Cornerstone Credentials: Dungeon Family
The South is at the forefront of hip-hop these days: Rick Ross and Waka Flocka Flame rule the soundtrack of the streets, Cash Money and their long-running empire introduce new stars with increasing regularity and DJs Drama, Scream and Teknikz, among others, put out the hottest mixtapes.
But back before things below the Mason-Dixon Line were poppin’, a collection of rappers and producers from Atlanta — billing themselves as the Dungeon Family — were the first to take a bite out of the Big Apple’s dominance.
DJ Mars, DJ Bobby Black and Stefan the DJ (a.ka. the World Famous Superfriends) pay homage to the DF crew and mark Mars’ 20 years in the A with their latest mixtape, Forever I Love Atlanta (F.I.L.A.): The History Of the Dungeon Family.

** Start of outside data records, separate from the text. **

Y3GeS2 (C2/c)

This crystal was derived from La3GeS2 (Immm) by rearranging the S and Ge atoms into a pattern of space group C2/c, then replacing La by Y.

How was it computed?
We optimised the atoms and lattice with plane-wave r2SCAN in VASP, keeping the symmetry. For comparison we relaxed it with PBEsol (VASP) and the machine-learned potential MACE-MPA-0.

Computing times, on virtual CPUs of a shared Intel Xeon server
Method | k-points | One run
r2SCAN (VASP) | 6×6×5 | not given
r2SCAN (GPAW) | 6×6×5 | 20 min on 8 CPUs
PBEsol (VASP) | 6×6×5 | not given
MACE-MPA-0 | n/a | under 1 s on 1 CPU
One run is the wall time to compute the 12-atom cell from scratch, at fixed geometry with those k-points, plus any analysis of its bands, orbitals and charges, which differs between methods.

The formation energy's elemental references include the S8 molecule. The density of states is a broadened average over interpolated bands, and can be 20% or more from the value at the Fermi level itself.

Where are the atoms?
The crystal is monoclinic (C2/c). Its primitive cell in extended XYZ format, in Å:
12
Lattice="-1.9635 -2.8342 -6.0121 2.0429 2.8342 -5.9855 4.0056 -5.6677 0.0265" pbc="T T T"
S 4.032 -2.834 -4.006
S 0.026 -2.834 -4.011
S 4.059 -2.834 -7.991
S 2.043 0 -6.012
Ge 0.053 -2.834 -8.034
Ge 2.042 -5.668 -5.996
Y 4.01 -5.655 -0.004
Y 2.039 -2.847 -6.017
Y 2.02 -2.821 -2.001
Y 0.049 -0.013 -8.013
Y 0.027 0 -4.022
Y 2.069 -2.834 -10.007

What does the calculation predict?
Property | r2SCAN | PBEsol | MACE-MPA-0
Formation energy (eV/atom) | −1.971 | −1.801 | −1.717
Volume per atom (Å³) | 22.70 | 21.80 | 22.74
Bulk modulus (GPa) | n/a | n/a | 76
Density of states within 0.4 eV of E_F (states/eV per atom) | 0.26 | 0.27 | n/a

It has no band gap in r2SCAN, and the states at the Fermi level are mainly Y d.

What is known of its stability?
At 0 K, MACE-MPA-0 finds no imaginary vibration at the zone centre.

“The initial idea for the tape was to just be an all-Outkast tape,” Mars told Mixtape Daily. “And when I approached [Dungeon Family architect] Rico Wade about doing the drops, I wanted to get info about the recording process with Outkast. I been around them for a while; I was their first DJ before they got a deal.
“So I saw the story before it unfolded. But then me and Bobby Black were sitting there and together thought, ’There’s a bigger story than just Outkast,’ as crazy as it sounds. But the story is the whole Dungeon Family and how all of [the artists] were related to each of their moments. It wasn’t just Outkast and everyone was born after that.”
The 31-track collection features vintage Goodie Mob, Cool Breeze and EJ Tha Witchdoctor, along with interludes from Wade, Big Gipp and T-Mo revealing stories behind the rhymes.
In one clip, Wade tells a story about how actress Rosie Perez was in a mastering session with producer and then-LaFace Records head Antonio “L.A.” Reid. Once Perez started dancing to the remix of “Player’s Ball,” the doubtful executive was sold on Outkast’s debut single, Wade recalls. From there the DF movement was launched.
“The mixtape represents a lost era in Atlanta hip-hop,” Mars explained. “These records, to the partying population of Atlanta, they’re irrelevant. This felt great to put together because we were able to bring to light a portion of Atlanta’s history, at least club-wise, that’s forgotten.”
Last year, comprehensive stories on the history of Dungeon Family ran in the pages of Atlanta’s Creative Loafing and on Vibe.com. For Mars, this project represents a narrative just as stirring as those written stories. And that’s why he eschewed traditional mixtape devices like cutting and rowdy drops.
“We sculpted the tape to be a documentary of all of their careers,” he said.